Currently we disseminate a lot of material via web services such as the
Internet Archive,
YouTube,
Vimeo,
iTunes U, and of course provide syndication through our blog and
Feedburner (for podcast optimization). We also use
Google Analytics to track statistical information about viewership and hits on our web pages and catalog. However, that only works for things we have control over and that we have already hooked into Google Analytics and let run over time.
Each of these services provide their own specific forms of statistical feedback. Google owns YouTube and Feedburner and both provide dynamic graphic maps of users and views. Feedburner shows you subcriber info such as what tools they use to get to subscribe (Google Feedfetcher, iTunes, Sage etc.) and gives you a rough sketch from the past day to the past year of your traffic. Vimeo gives you a basic view count and like YouTube will even tell you who is subscribed to your materials through their interface.
The Internet Archive also provides a download count on your item page but that doesn't always relfect the number you see in the browse interface. I've noticed the same information for files that filter from the Internet Archive through Feedburner's RSS engine don't always match as well. So if you use an outside party to host and assist in the serving of your materials, how accurate are their statistics. Are they padding or hiding results? Is the statistical analysis outdated?
On a simple file count issue, how do you handle derivatives? On a basic local level you might have an archival tiff or JP2 file with a corresponding set of transport versions. Do you count them all or just the ones made public? If the files are essentially the same content but modified for playback ability are they counted together or separately? Our files loaded externally to the Internet Archive also have format derivatives created by the IA itself. Do we count each of those and what about the separate files we additionally load to iTunes U.
We were recently asked asked about a particular digital collection we put online several years ago as part of a collaborative grant with GWLA which would have been no problem except after we put in our share of content (housed on a local server) we did nothing to promote it and certainly were not tracking the searches within our collection. There was no way for us to tell what was going on with it. Our catalog had a link to the material but only pointed to the
consortium's main web page. (Note: The consortium uses an OAI-PMH Open Archives initiative protocol for metadata harvesting to access our materials in their search engine). We can see if anyone put in a search for the materials via our Google Analytics tracking of searches in the cataloge but as far as that goes it shows a big zero. So as far as we can tell the collection is an vastly unused assortment documents.
On a related note, we also are unable to retrieve statistics from our files we house in iTunes U. iTunes U servers are owned and operated by the Apple company but our the client brands our "channel" with our specific look and feel developed by ASU programmers.
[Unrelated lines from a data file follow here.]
Approximate values from a learned model for known or invented materials (not calculations).

ML-r2SCAN with HSE06 band edges gives a native carbon interstitial in C18H30O2 in P-1 (defect formation energy minimized over growth conditions) (remark: further charges may be stable) a midgap formation energy of 2.86 eV.
ML-r2SCAN with HSE06 band edges predicts that germanium on the magnesium site in Na2MgGe5O12 in P2/c (defect formation energy minimized over growth conditions) (remark: further charges may be stable) has a midgap formation energy of -0.41 eV.
ML-r2SCAN+rVV10 with HSE06 band edges predicts that Te on Cd's site in RaCd3Te4 in Amm2 (in the growth that favours it most) (remark: further charges may be stable) has a midgap formation energy of 1.32 eV.
ML-r2SCAN+rVV10 with HSE06 band edges predicts that a substitutional magnesium impurity at the gallium site in Ag2InGaTe4 in I-4 (defect formation energy minimized over growth conditions) (remark: further charges may be stable) has a midgap formation energy of 0.21 eV.
ML-r2SCAN+rVV10 with HSE06 band edges gives a substitutional silicon impurity at the phosphorus site in Cs3BAsP in Cc (defect formation energy minimized over growth conditions) (remark: further charges may be stable) a midgap formation energy of 1.53 eV.
an ML model of the study of a defect (r2SCAN+rVV10, against HSE06's band edges) gives interstitial Be in Ge2As2Se5 in P-3m1 (remark: further charges may be stable) a defect formation enthalpy at mid-gap E_F under the growth conditions most favourable to the defect of 1.08 eV.
ML-r2SCAN with HSE06 band edges predicts that a substitutional nitrogen impurity at the sulfur site in ordered MgSe0.2S0.8 in I4/mmm (defect formation energy minimized over growth conditions) (remark: further charges may be stable) has a midgap formation energy of 1.09 eV.
ML-r2SCAN with HSE06 band edges gives the fluorine vacancy in yttrium sulfofluoride in P4/nmm (defect formation energy minimized over growth conditions) (remark: further charges may be stable) a midgap formation energy of -0.44 eV.
ML-r2SCAN with HSE06 band edges gives interstitial Li in Li8Mg3CdF16 in Fd-3m (in the growth that favours it most) (remark: further charges may be stable) a midgap formation energy of -0.46 eV.
ML-r2SCAN with HSE06 band edges predicts that a substitutional cobalt impurity at the magnesium site in Mg2GaPN4 in Pmn21 (defect formation energy minimized over growth conditions) (remark: further charges may be stable) has a midgap formation energy of 1.40 eV.
ML-r2SCAN+rVV10 with HSE06 band edges predicts that Be on Al's site in AgMg2AlTe4 in I-42m (in the growth that favours it most) (remark: further charges may be stable) has a midgap formation energy of 0.17 eV.
ML-r2SCAN+rVV10 with HSE06 band edges gives a substitutional arsenic impurity at the selenium site in barium diselenide in C2/c (defect formation energy minimized over growth conditions) (remark: further charges may be stable) a midgap formation energy of 1.69 eV.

Unfortunately they have not had dedicated resources to hook into the API's which would give us stats.
Statistical analysis of digital collections is far, far more complex than counting bound materials on a shelf and the number of times they are checked out. We have to take into consideration servers, hits, views, downloads, searches, and file derivatives just to skim the surface. What does it all really mean and what is the information that really gives you the best feedback about your collections and their usefulness? The lesson learned here is to make sure when you are designing and developing your online collections that at some point you are going to be asked for stats and you had better have a system in place to provide real data. Of course anticipating exactly what those questions are is key.